Ralph Hall in Senegal
Faculty Fellow Ralph Hall, assistant professor in the Urban Affairs and Planning program in the School of Public and International Affairs, explores the transdisciplinary approach to solving sustainability problems and its applications in many corners of the world.
Q. What are your main research projects at the present time?
My research interests currently fall into three broad areas that are linked by the theme of sustainability. The first and broadest area relates to identifying ways to transform industrial and emerging economies towards sustainable development. Over the past ten years I have been working with Prof. Nicholas Ashford (at MIT) on a textbook that explores the many dimensions of sustainable development and how national, multinational, and international political and legal mechanisms can be used to further sustainable development. In 2011, we published the textbook – Technology, Globalization, and Sustainable Development: Transforming the Industrial State (Yale University Press) – and have since been working on articles to further extend this work. I would describe this research area as transdisciplinary, which means that the problems being addressed require solutions that can originate from any discipline. This first research area builds the broad foundation for my other two research interests.

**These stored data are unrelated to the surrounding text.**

Values estimated by a neural network for real and hypothetical materials.

C28H28F2NiO2S4 (P-1)
functional: ML-HSE06
estimated band gap: 2.72 eV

A fitted model's guesses for known or invented materials (not simulated directly).

Fe3AlSe6 [P-1], F on Se's site / ML-HSE06 (remark: further charges may be stable) / (−/0) CTL above the VBM: 1.06 eV
film of C2/c Ta₂O₅(100) on P4̄m2 CdZnTe₂(100) [zincblende (110)], lattice match 3 / ML-r2SCAN+rVV10 with HSE06 band edges / band offset VBM(film) − VBM(substrate): -3.44 eV
La₃AgIn [Cmcm, orthorhombic] / ML-r2SCAN / bare plasma frequency ωpl: 2.57 eV
Te₄P₈Se₉ (110) [Cmmm, orthorhombic] / ML-BEEF-vdW, on RPBE's structures / BEEF-vdW hydrogen adsorption energy E_ads: 0.33 eV
Ca₅ReO₆ [C2/m, monoclinic] / ML-r2SCAN+U and HSE06 / electronic contribution to the dielectric constant: 4.15
ZrTa₃Fe₄ (0001) [R3̄m, rhombohedral] / ML-r2SCAN / electron work function: 3.15 eV
Pm-3m BaSnO3(110) on Immm Rb2PtS2(001), fit 3 / ML-r2SCAN+rVV10 with HSE06 band edges / band offset VBM(film) − VBM(substrate): -2.61 eV
BaNiS₃ [P2₁, monoclinic] / ML-r2SCAN+rVV10 / predicted energy band gap: 0.52 eV
FeCo₂Al/ZnO(0001̄) / ML-r2SCAN / γ_int: 0.50 J m-2
CaNbCl6 [C2/m] / ML-HSE06 / predicted energy band gap: 1.75 eV
Li₃CuB₃O₇ [P1̄, triclinic] / ML-r2SCAN / shear modulus G: 32.7 GPa
ordered Zn₀.₄Cd₀.₆Te [Cmc2₁, orthorhombic] / ML-r2SCAN, quasi-harmonic to first order / αV/3 at 300 K (r2SCAN): 7.1 ×10⁻⁶ K⁻¹
amorphous ZrSiTaTiOx (Zr:Si:Ta:Ti = 53:16:16:15) / ML-r2SCAN+rVV10 (remark: a learned potential made the glass) / formation energy E_f: -3.38 eV per atom
P4₃2₁2 SiO₂(001) with a Pm3̄m RuAl(111) overlayer / ML-r2SCAN+rVV10 with HSE06 band edges (remark: this method failed a lab check) / electron Schottky barrier: 3.52 eV
La₄NbIr [F4̄3m, cubic] / ML-r2SCAN / ΔEf: -0.22 eV per atom
film of R3̄m Al₄C₃(0001) on F4̄3m GaAs(100) / ML-r2SCAN+rVV10 with HSE06 band edges / band offset VBM(film) − VBM(substrate): -0.91 eV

Fe4CrZnO8 (F-43m, cubic), (100) face by ML-r2SCAN+U => surface formation energy 1.32 J m-2
Al3Sc3La3LiSe14 (P1, triclinic), (01-1) face by ML-r2SCAN+rVV10 => surface formation energy 0.70 J m-2
Sr10HfGa10AsOs2 (R-3m, rhombohedral), (01-18) face by ML-r2SCAN => surface formation energy 0.68 J m-2
SnIn2Ag3 (Cmcm, orthorhombic), (130) face by ML-r2SCAN => surface formation energy 0.59 J m-2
Machine-learning estimates for real and hypothetical materials (not first-principles results):

With ML-r2SCAN+rVV10 with HSE06 band edges, we obtain for P4/nmm LaOF(001) on Pm-3m SrSnO3(100), fit 2 a conduction offset (film less substrate) of 3.9 eV.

Formula; Symmetry; Case; Theory; Remark; (1-/0) CTL above the VBM [eV]
triclinic SrZr(PO4)2; P-1; manganese dopant on a zirconium site (MnZr); ML-HSE06; further charges may be stable; 1.81
rhombohedral GeSb2S4; R3m; missing germanium atom (VGe); ML-HSE06; further charges may be stable; 0.04
LaSiBO5; P31; N on O's site; ML-r²SCAN with HSE06 band edges; further charges may be stable; 1.98
rhombohedral CdBe4S5; R3m; tungsten dopant on a sulfur site (WS); ML-r²SCAN with HSE06 band edges; further charges may be stable; 2.14
monoclinic TiO2; C2/m; aluminum dopant on a titanium site (AlTi); ML-HSE06; further charges may be stable; 1.11
B6As; R-3m; As vacancy; ML-DD-RSH-CAM; further charges may be stable; 2.83
rhombohedral ZnGaAsS; R3m; carbon dopant on an arsenic site (CAs); ML-r²SCAN with HSE06 band edges; further charges may be stable; 0.02
orthorhombic CaGa2O4; Pna21; fluorine dopant on an oxygen site (FO); ML-r²SCAN with HSE06 band edges; further charges may be stable; 4.23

compound  symmetry  method  result
YMnGe2  Cmcm, orthorhombic  ML-DFT (r2SCAN)  electron-phonon resistivity at 300 K 84 micro-ohm cm
ZnV63N64  Fm-3m, cubic  ML-DFT (r2SCAN)  predicted bandgap energy 0.00 eV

My second research area focuses on sustainable transportation and continues the research I began with my PhD at MIT. I research decision-support frameworks that transportation agencies and practitioners can use to transition their transportation systems towards sustainability. This research also has broader applicability to other sectors of the economy and I hope to expand it into energy systems, agriculture, etc. My most recent work in this area relates to the design of performance measurement frameworks for transportation agencies. In 2011, I was an adviser to a research project that created A Guidebook for Sustainability Performance Measurement for Transportation Agencies. This guidebook was informed by best-practice case studies and practitioner interviews and has inspired a second book that I am working on with Dr. Henrik Gudmundsson (Technical University of Denmark), Dr. Greg Marsden (University of Leeds), and Dr. Josias Zietsman (Texas A&M University). This book will provide students and practitioners with a deep understanding of the basic concepts of sustainability as well as a coherent framework for how to apply them consistently in the context of transportation planning, management, and decision making at different levels of an agency. The purpose of the textbook is to outline an approach for measuring the performance of transportation systems against key sustainability principles.
My final research area relates to sustainable water supply and sanitation systems in developing regions. This applied, empirical research began during my postdoc at Stanford University and has since taken me to India, Colombia, Senegal, and Mozambique.